Brief →
Using the text on NBA team ownership below, answer these questions.
(a) What is the approximate median NBA team valuation, per Forbes 2025?
(b) Which two franchises are named as the lowest-valued?
(c) As of what month and year is the ownership of each franchise given?

Excerpt →
- - - - - - -

Every NBA team owner (2026)
The NBA in 2026 is a $100-plus-billion-valuation enterprise. The 30 franchises are owned by a roster of billionaires, private-equity groups, Russian oligarchs, tech entrepreneurs, and multi-generational family estates. The median NBA team valuation (per Forbes 2025) is approximately $3.2 billion. The highest-valued franchises (Golden State Warriors, New York Knicks, Los Angeles Lakers) are each valued above $7 billion. The lowest (Memphis Grizzlies, New Orleans Pelicans) are each valued below $2 billion.
The following is the current ownership of each NBA franchise as of April 2026.

- - - - - - -

Data block →
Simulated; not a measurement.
{"formula": "V3WSe8", "space_group": "Cm", "property": "piezoelectric response", "method": {"name": "r²SCAN+U+rVV10 (U = 1 eV on V and 3 eV on W), from the Berry phases and stresses of strained cells, the Born charges and the vibrations at Γ, at 0 K, with those charges from Berry phases, and with the electronic permittivity in PBEsol+U (U = 2.4 eV on V and 6.2 eV on W), in its magnetic order", "program": "dft", "known_error": "In our tests of r²SCAN on three crystals like wurtzite, d₃₃ was 2 to 20% from the measured one, and a soft crystal's coefficients, or those whose electrons' and atoms' parts largely cancel, can be much further off; none of those tests was on a magnet or was in r²SCAN+U+rVV10."}, "notes": ["The coefficients are the independent ones of one domain, in Voigt's notation, with x along a and y in the plane of a and b. e is for a held strain, and d for a free crystal. Both change sign in the inverted crystal.", "The values leave out spin–orbit coupling.", "The remaining notes are on the crystal's structure and ground state.", "r²SCAN+rVV10 can choose the wrong magnetic order, or give one to a crystal that really has none."], "caution": "The crystal's structure or ground state is in some doubt; see the notes after the results.", "values": {"largest_longitudinal_e_C_per_m2": 0.84, "largest_longitudinal_d_pC_per_N": 6.5, "largest_shear_d_pC_per_N": 12.2, "size_of_hydrostatic_d_pC_per_N": 5.6, "largest_longitudinal_g_mV_m_per_N": 36.7, "largest_thickness_coupling_k2_percent": 1.6, "largest_shear_thickness_coupling_k2_percent": 3.1, "largest_clamped_film_e31f_C_per_m2": 0.86, "largest_harvesting_figure_GPa": 2.9, "e_C_per_m2": {"e11": 0.11, "e12": -0.01, "e13": -0.12, "e15": 0.03, "e24": -0.58, "e26": 0.14, "e31": 0.06, "e32": 0.08, "e33": 0.82, "e35": -0.08}, "d_pC_per_N": {"d11": 3.1, "d12": 0.0, "d13": -1.1, "d15": 1.0, "d24": -11.8, "d26": 3.2, "d31": -0.1, "d32": -1.1, "d33": 6.5, "d35": -0.5}, "elastic_constants_GPa": {"C11": 40.9, "C12": 13.0, "C13": 13.0, "C22": 136, "C23": 35.5, "C33": 133, "C44": 46.7, "C55": 13.6, "C66": 13.9, "C15": 0.7, "C25": -6.6, "C35": -11.9, "C46": -8.1}}, "structure": {"cell": {"a": 12.991, "b": 3.32, "c": 11.542, "beta": 98.62}, "sites": [["V", "2a", 0, 0, 0], ["V", "2a", 0.0006, 0, 0.5057], ["V", "2a", 0.5, 0, 0.2512], ["W", "2a", 0.5004, 0, 0.7443], ["Se", "2a", 0.1225, 0, 0.3556], ["Se", "2a", 0.1263, 0, 0.8549], ["Se", "2a", 0.3736, 0, 0.5577], ["Se", "2a", 0.3769, 0, 0.0639], ["Se", "2a", 0.6234, 0, 0.1054], ["Se", "2a", 0.6279, 0, 0.601], ["Se", "2a", 0.8743, 0, 0.8119], ["Se", "2a", 0.878, 0, 0.3147]], "relaxed_in": "r²SCAN+rVV10", "starting_structure": "a guess, made by putting other elements into another crystal's structure, and relaxing or resizing it with learned potentials"}, "ground_state": {"method": "r²SCAN+rVV10", "program": "dft", "energy_above_hull_meV_per_atom": 21, "magnetic_order": "antiferromagnetic"}, "notes_on_the_results": {"notes": ["In r²SCAN+rVV10 the gap is under 0.3 eV, so the crystal was relaxed again in r²SCAN+U+rVV10, with a U of 1 eV on V and 3 eV on W. These results are for that crystal, and the structure that is given is the one from which it began. The new cell is 1.5% larger, and its gap on the k-mesh is 0.49 eV.", "Perturbation theory here doesn't take r²SCAN with spin, so the electronic permittivity, on which k² and g rest in part, is PBEsol+U's. HSE06 gave no electronic permittivity. The response to a field didn't converge with the k-points of our usual mesh, and no finer one was run. So PBEsol stood in for HSE06, with a U of 2.4 eV on V and 6.2 eV on W. In our tests PBEsol+U's value was 8 to 34% above HSE06's in seven magnets, and 81% in one with a narrow gap, so it doesn't compare well with another crystal's in HSE06.", "The longitudinal e is largest in size along c, which is (x, y, z) = (−0.15, 0.00, 0.99), at +0.84 C/m². Of that, +0.82 comes from the electrons with the atoms held, and +0.02 from the atoms' shifts.", "A plate's most nearly longitudinal thickness vibration has a coupling k² of up to 1.6%, with the plate's normal along (x, y, z) = (−0.06, 0.00, 1.00). Along it, the static permittivity with the cell held is 36.8, and the stiffness against stretching is 135 GPa. A shear thickness vibration's k² is up to 3.1%, with the normal along b. Its motion is along (x, y, z) = (−0.23, 0.00, 0.97), with an e of 0.60 C/m² in size and a stiffness at zero field of 48.6 GPa. The static permittivity along that normal is 25.4.", "In a film that its substrate holds in the plane, the transverse coefficient e₃₁,f, which is the charge on its faces for a stretch in the plane, is up to 0.86 C/m² in size, with the film's normal along (x, y, z) = (−0.13, 0.83, 0.55). With that normal, e₃₁,f is +0.86 C/m² for a stretch along (x, y, z) = (−0.13, −0.56, 0.82), against +0.05 for one across that. Of the +0.86, +0.77 comes from the electrons with the atoms held, and +0.09 from the atoms' shifts. The harvesting figure e₃₁,f²/ε is up to 2.9 GPa, with the normal along (x, y, z) = (−0.19, 0.84, 0.51), where e₃₁,f is 0.85 C/m² in size and the film's relative permittivity is 28.6.", "In size, the largest longitudinal d is 6.5 pC/N, along (x, y, z) = (−0.09, 0.00, 1.00). The largest voltage coefficient g of a plate with electrodes on its faces, which is d over the free crystal's permittivity, both along its normal, is 36.7 mV m/N, along (x, y, z) = (0.99, 0.00, 0.13). The largest shear coefficient of any cut is 12.2 pC/N in size, with the field along b, and the shear in a plane that contains the field. The hydrostatic coefficient, which is the polarisation that an equal pressure on all sides gives, is 5.6 pC/N in size.", "For comparison, the crystal was relaxed again and calculated wholly in PBEsol, with a U of 2.4 eV on V and 6.2 eV on W, without dispersion forces. Against the new cell's, its volume there is 1.1% smaller. Its gap on the k-mesh is then 0.31 eV. That gives a largest longitudinal e of 1.67 C/m² and d of 13.6 pC/N. That relaxation, and any run in PBEsol with phonons or Berry phases, count in this record's times, but not in its values.", "The remaining notes are on the crystal's structure and ground state.", "Calculated moments can open a gap as narrow as this crystal's in one that is really a metal, as r²SCAN's do in TaSe₂, though a real gap may also be wider."]}, "run_times": {"this_property": ["r²SCAN+U+rVV10 single point, 4 runs (24 atoms, spin-polarised): from 12 s (20 k-points, light settings) to 50 s (160 k-points) on 16 vCPUs, summing to 1.9 min.", "r²SCAN+U+rVV10 relaxation, 2 runs (24 atoms, spin-polarised): 63 s (40 k-points, 7 steps) and 2.1 min (96 k-points, 2 steps) on 16 vCPUs (Intel Xeon).", "r²SCAN+U+rVV10 search for the lowest filling of the orbitals (24 atoms, 10 k-points, spin-polarised, light settings): 7.5 min on 4 vCPUs (Intel Xeon).", "r²SCAN+U+rVV10 single point with band energies, 3 runs (24 atoms, 96 k-points, spin-polarised): from 83 s (bands at 15 k-points) to 4.0 min (bands at 68 k-points) on 16 vCPUs (Intel Xeon), summing to 9.5 min.", "r²SCAN+U+rVV10 finite-difference Γ-point phonons with their ground state (24 atoms, 96 k-points, spin-polarised): 1.8 h on 16 vCPUs (Intel Xeon).", "r²SCAN+U+rVV10 single point with Berry-phase polarisation, 26 runs (24 atoms, spin-polarised): from 2.9 min to 15 min (both of those: 363 k-points) on 16 vCPUs, summing to 2.9 h.", "r²SCAN+U+rVV10 single point with Berry-phase polarisation, 32 runs (24 atoms, spin-polarised): from 2.8 min (363 k-points) to 17 min (784 k-points) on 32 vCPUs, summing to 3.8 h.", "HSE06 single point (24 atoms, 20 k-points, spin-polarised): 24 min on 16 vCPUs (AMD EPYC).", "HSE06 DFPT permittivity and Born charges with their ground state (24 atoms, 20 k-points, spin-polarised): 6.7 h on 32 vCPUs (Intel Xeon).", "PBEsol+U single point, 8 runs (24 atoms, spin-polarised): from 10 s to 91 s (both of those: 40 k-points) on 16 vCPUs, summing to 6.1 min.", "PBEsol+U single point, 12 runs (24 atoms, 20 k-points, spin-polarised, light settings): 33 to 75 s each on 4 vCPUs, summing to 11 min.", "PBEsol+U search for the lowest filling of the orbitals (24 atoms, 10 k-points, spin-polarised, light settings): 2.4 min on 16 vCPUs (Intel Xeon).", "PBEsol+U search for the lowest filling of the orbitals, 2 runs (24 atoms, 10 k-points, spin-polarised, light settings): 83 s to 2.2 min each on 4 vCPUs (Intel Xeon).", "PBEsol+U single point with band energies, 7 runs (24 atoms, 96 k-points, spin-polarised): from 73 s (bands at 69 k-points) to 3.6 min (bands at 98 k-points) on 16 vCPUs, summing to 16 min.", "PBEsol+U DFPT permittivity and Born charges with their ground state (24 atoms, 96 k-points, further k-points of its own for the field's response, spin-polarised): 17 min on 16 vCPUs (Intel Xeon).", "PBEsol+U relaxation, 2 runs (24 atoms, spin-polarised): 60 s (40 k-points, 7 steps) and 65 s (96 k-points, 2 steps) on 16 vCPUs (Intel Xeon).", "PBEsol+U DFPT Γ-point phonons, permittivity and Born charges with their ground state (24 atoms, 96 k-points, further k-points of its own for the field's response, spin-polarised): 89 min on 16 vCPUs (Intel Xeon).", "PBEsol+U single point with Berry-phase polarisation, 9 runs (24 atoms, 784 k-points, spin-polarised): 4.8 to 13 min each on 32 vCPUs (Intel Xeon), summing to 79 min.", "Together these used 500 vCPU-hours."]}}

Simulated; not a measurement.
{"material": "amorphous Si₄₇H₂₉N₁₈C₆ at 2.487 g/cm³", "nominal_atomic_percent": {"C": 6.0, "H": 29.0, "N": 18.0, "Si": 47.0}, "how_its_cells_were_made": "Learned potentials (NEPs) cooled 6 melts of about 126 atoms (starting temperature 3100 to 3600 K) at 6.7 to 28 K/ps, at the stated density. Of several coolings of each, the amorphous one of lowest energy was annealed by the learned potential PET-MAD. The amorphous ones were 6 from NEP89. VASP, in r²SCAN+rVV10 without spin, then relaxed each glass's atoms at 0 K. Springs hindered gas molecules from forming while it was hot. The density is an input. So fast a quench leaves far more dangling bonds than a real film has, and the composition may really crystallise or unmix.", "remarks": ["Some of these results are doubtful; see the notes after them."], "cell": "Number 4 of 6. One cell's values scatter about the glass's.", "atoms_in_the_cell": {"C": 7, "H": 36, "N": 22, "Si": 58}, "structure": {"method": "A learned potential's quench, last relaxed in r²SCAN+rVV10 by our DFT code.", "cubic_cell_side_angstrom": 11.116, "positions_angstrom": {"C": [[3.46, 10.28, 8.31], [1.2, 8.74, 4.59], [6.24, 10.74, 9.29], [1.7, 7.67, 8.88], [5.58, 9.28, 2.3], [7.11, 10.5, 10.54], [1.17, 9.02, 6.08]], "H": [[6.43, 8.32, 4.68], [9.63, 9.8, 0.75], [10.58, 10.71, 5.63], [7.76, 7.03, 5.93], [8.18, 10.6, 10.3], [5.49, 6.78, 2.84], [9.59, 6.95, 8.47], [4.04, 5.63, 7.45], [3.93, 5.39, 1.53], [4.0, 2.59, 6.2], [0.51, 3.45, 1.9], [1.15, 4.44, 5.97], [0.7, 7.79, 4.33], [3.55, 9.79, 7.35], [5.88, 0.66, 9.18], [6.29, 9.09, 1.5], [1.85, 9.83, 6.34], [5.98, 8.82, 3.19], [0.87, 5.16, 8.35], [7.66, 9.38, 3.16], [3.21, 3.25, 1.22], [9.19, 8.93, 6.46], [9.97, 6.97, 2.64], [7.7, 6.18, 2.54], [1.25, 3.62, 0.15], [1.15, 0.54, 6.48], [4.7, 8.73, 2.05], [0.22, 0.15, 7.96], [2.74, 7.99, 9.0], [1.79, 1.35, 8.19], [7.0, 9.46, 10.86], [0.18, 9.34, 6.41], [0.64, 9.5, 4.03], [2.44, 10.2, 8.66], [3.64, 0.24, 8.17], [3.93, 0.56, 6.35]], "N": [[10.29, 9.28, 9.18], [1.49, 9.93, 10.87], [3.36, 7.11, 3.34], [1.39, 5.86, 1.67], [6.38, 10.42, 6.29], [9.56, 7.85, 2.34], [5.16, 7.87, 6.85], [5.13, 8.03, 9.52], [3.38, 7.63, 0.53], [2.65, 9.64, 2.33], [4.17, 10.27, 11.09], [8.5, 7.78, 10.68], [2.58, 1.42, 10.72], [3.94, 0.93, 1.98], [8.72, 11.11, 7.75], [2.44, 0.56, 4.29], [7.58, 8.63, 8.18], [4.03, 9.43, 4.89], [5.33, 0.58, 4.16], [6.2, 6.46, 0.41], [1.08, 0.78, 1.83], [0.02, 7.7, 0.09]], "Si": [[0.97, 4.57, 2.75], [5.58, 3.98, 8.36], [0.39, 6.03, 0.26], [1.15, 0.52, 0.08], [5.55, 9.0, 5.63], [4.04, 5.88, 4.42], [5.94, 2.44, 0.01], [6.98, 0.58, 0.89], [1.44, 1.49, 5.41], [3.9, 0.02, 5.0], [9.84, 10.82, 4.35], [2.89, 9.3, 0.65], [10.74, 6.28, 6.19], [2.43, 0.2, 2.64], [9.06, 4.81, 6.92], [9.02, 7.74, 5.6], [4.71, 6.87, 10.72], [8.59, 1.66, 5.02], [2.36, 3.12, 10.41], [6.33, 5.9, 2.03], [2.88, 8.69, 3.8], [9.02, 1.34, 1.43], [2.97, 6.5, 1.78], [8.31, 4.11, 4.64], [1.56, 7.48, 7.02], [7.26, 5.54, 8.44], [7.3, 2.66, 9.22], [10.17, 1.25, 10.54], [6.46, 0.88, 5.44], [0.62, 8.71, 9.98], [3.81, 4.84, 9.8], [9.41, 4.88, 0.55], [1.58, 2.81, 8.25], [10.37, 3.14, 7.85], [8.94, 8.83, 3.61], [3.8, 6.78, 6.53], [2.31, 3.49, 6.18], [4.72, 9.73, 9.53], [10.78, 1.07, 2.8], [2.86, 3.94, 3.98], [5.49, 2.95, 6.28], [1.67, 5.85, 9.4], [8.47, 3.46, 2.21], [10.11, 10.92, 8.71], [4.02, 2.73, 2.37], [10.49, 4.95, 4.34], [4.1, 0.88, 0.15], [5.48, 0.02, 2.54], [6.2, 7.57, 8.2], [9.67, 8.31, 0.72], [8.98, 8.16, 9.07], [8.6, 1.7, 7.38], [7.73, 6.22, 10.7], [6.14, 3.61, 2.31], [7.24, 10.26, 7.81], [9.45, 3.36, 9.95], [6.01, 4.48, 4.59], [10.75, 2.6, 4.54]]}}, "density": {"method": "It's an input.", "g_per_cm3": 2.49}, "pressure": {"method": "The static pressure at that density, in r²SCAN+rVV10 by our DFT code.", "known_error": "It was within 1.5 GPa of VASP's in 19 films. It depends on the quench, and isn't a prediction of a deposited film's stress.", "gpa": 6.2}, "thermal_conductivity": {"method": "Calculated by the harmonic theory of Allen and Feldman, in r²SCAN+rVV10 without spin, by our plane-wave PAW DFT code. That relaxed the cell's atoms again at its volume, to 0.003 eV/Å, and found its force constants by perturbation theory, at 500 eV and the k-point (¼, ¼, ¼). They were interpolated to 4×4×4 wavevectors. The long-ranged forces of the Born charges are left out in this cell, where the filled and empty levels at that k-point, which may be a defect's, lie within 0.5 eV, and the levels there are smeared by 0.05 eV. A mode's diffusivity sums its couplings to the others by the heat flux, and we gave that sum's delta function a Gaussian's standard deviation of 1.4 meV, which is four spacings of the lower half of the modes. The modes have Bose–Einstein statistics, and the structure is frozen at every temperature. Anharmonicity, the long free paths of sound waves, any electrons' heat and a film's interfaces are left out.", "known_error": "It failed its check, and can read far too low. For 17 films of silicon nitride, silicon and carbon at room temperature, it gave a median 0.7 of the measured value, and 0.4 to 1.0 for eight in ten. It told them apart no better than one constant does. Hydrogenated silicon came out at a third of the measured value, and a bulk diamond-like carbon at under a tenth. Three carbon films read 0.8 to 1.5 at room temperature, and 0.4 to 0.9 at 100 K.", "cautions": ["Some of these results are doubtful; see the notes after them."], "at_300_k_w_per_m_k": 0.778, "along_x_y_and_z_at_300_k_w_per_m_k": [0.809, 0.674, 0.852], "by_temperature_w_per_m_k": {"100 K": 0.396, "150 K": 0.557, "200 K": 0.661, "250 K": 0.73, "300 K": 0.778, "400 K": 0.837, "500 K": 0.87, "600 K": 0.89}, "notes_on_the_results": {"cautions": ["In this cell, halving or doubling the Gaussian changes the value at 100 K by 10%."]}}, "notes_on_the_results": {"remarks": ["The cells together hold free molecules, which a real film might lose: 2 CH4."]}, "run_times": ["r²SCAN+rVV10 relaxation, perturbation theory and Allen–Feldman sums in our DFT code (123 atoms): 609 s on 16 vCPUs (AMD EPYC)."]}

- - - - - - -

Solved exercise →
(a) $3.2 billion
(b) Memphis Grizzlies and New Orleans Pelicans
(c) April 2026